The National Planning Policy Framework has a presumption in favour of sustainable development at its core, based on net benefit to society. The Noise Policy Statement for England states that such sustainable development “should aim to contribute to the improvement of health and quality of life through the effective management and control of environmental, neighbour and neighbourhood noise. The protection of quiet places and quiet times, as well as the enhancement of the acoustic environment, are fundamental to delivering these objectives.”
To address this societal need to protect quiet places, Anderson Acoustics is supporting the Tranquil City project, which is “curating urban calm” in London and beyond. By crowdsourcing tranquil spaces and displaying them alongside relative low noise and air pollution data, it engages the public to explore the city soundscape in a more positive light and identifies tranquil spaces requiring protection.

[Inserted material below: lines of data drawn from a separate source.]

| compound | method | remark | work of separation [J m⁻²] |
|---|---|---|---|
| orthorhombic ZrPtGe(101)/hexagonal BaAgSb(10-10) stack | ML-r2SCAN+rVV10 | this method failed a lab check | 1.48 |
| fcc Au(100)/pyrite-type RuTe2(100) stack | ML-r2SCAN+rVV10 | this method failed a lab check | 1.45 |
| P4/mmm FePt(001) on P21 HfZrO4(001) [ferroelectric hafnia (100)] | ML-r2SCAN+rVV10 | this method failed a lab check | 2.09 |
| pyrite-type PdAs2(100)/hexagonal AlN(0001)A stack | ML-r2SCAN+rVV10 | this method failed a lab check | 2.23 |
| P4/mmm TiAlN2(001) [rock salt (100)] on P42/mnm Ti2N(110) | ML-r2SCAN+rVV10 | this method failed a lab check | 3.55 |
| rhombohedral RbTbS2(10-11)/tetragonal InGaP2(001) [zincblende (100)] stack | ML-r2SCAN+rVV10 | this method failed a lab check | 0.62 |
| hexagonal PdTe(10-10)/hexagonal Ru2B3(10-10) stack | ML-r2SCAN+rVV10 | this method failed a lab check | 2.08 |
| tetragonal KAgO(110)/cubic TiN(100) stack | ML-r2SCAN+rVV10 | this method failed a lab check | 0.90 |
| cubic KMgF3(100)/sodalite-type Ca4Al6O13(100) stack | ML-r2SCAN+rVV10 | this method failed a lab check | 1.10 |
| hexagonal TaB2(10-11)/cubic BaZrO3(100) stack | ML-r2SCAN+rVV10 | this method failed a lab check | 1.37 |
| P63/mmc Ti2AlN(0001) on R3m CsGeI3(11-20) | ML-r2SCAN+rVV10 | this method failed a lab check | 2.04 |
| MAX-phase Zr2InN(0001)/cubic Sc3InN(111) stack | ML-r2SCAN+rVV10 | this method failed a lab check | 4.09 |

Output of a DFT surrogate for known or invented materials (not first-principles results):

* copper zinc aluminum telluride CuZn2AlTe4 [I-42m], Li_Zn center: ML-DD-RSH-CAM (remark: further charges may be stable) acceptor ionization energy (0/1−) 0.07 eV
* BeGa2GeN4 [C222_1], N_Ga center: ML-DD-RSH-CAM (remark: further charges may be stable) acceptor ionization energy (0/1−) 2.95 eV
* YAl3(BO3)4 [R32], N_O center: ML-r2SCAN with HSE06 band edges (remark: further charges may be stable) acceptor ionization energy (0/1−) 2.91 eV
* Zr3Al8Si3O24 [C2/c], Mg_Al center: ML-HSE06 hybrid DFT (remark: further charges may be stable) acceptor ionization energy (0/1−) 0.79 eV
* K2InBrS4 [I-4], K vacancy: ML-HSE06 hybrid DFT (remark: further charges may be stable) acceptor ionization energy (0/1−) 0.57 eV
* ordered In0.5Al0.5As [P-4m2], C_As center: ML-HSE06 hybrid DFT (remark: further charges may be stable) acceptor ionization energy (0/1−) 0.04 eV
* GaAl3O6 [P-1], F on O's site: ML-HSE06 hybrid DFT (remark: further charges may be stable) acceptor ionization energy (0/1−) 5.32 eV
* ordered CuAlTe0.5Se1.5 [C2], Er_Al center: ML-r2SCAN with HSE06 band edges (remark: further charges may be stable; 4f levels left out) acceptor ionization energy (0/1−) 2.05 eV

The enhancement of the acoustic environment requires a conscious and collaborative soundscape design approach that goes beyond merely mitigating noise to below an arbitrary limit. Soundscape methodologies exist to help developers, master planners and architects design better sounding places. Advanced 3D acoustic modelling and ambisonic recording can be used to create accurate sound simulations, and techniques such as sound walks, sound zoning, sound mapping, soundmarks and adaptation provide a vocabulary with which to incorporate soundscape at the design stage.
Sound has a direct relationship to how we feel, yet is often one of the last things considered in sustainable development. Anderson Acoustics believes a balanced approach which protects tranquillity where it exists and enhances soundscape in busier and more energetic places, is the best way to deliver better sounding spaces and places which contribute to improved health, wellbeing and quality of life.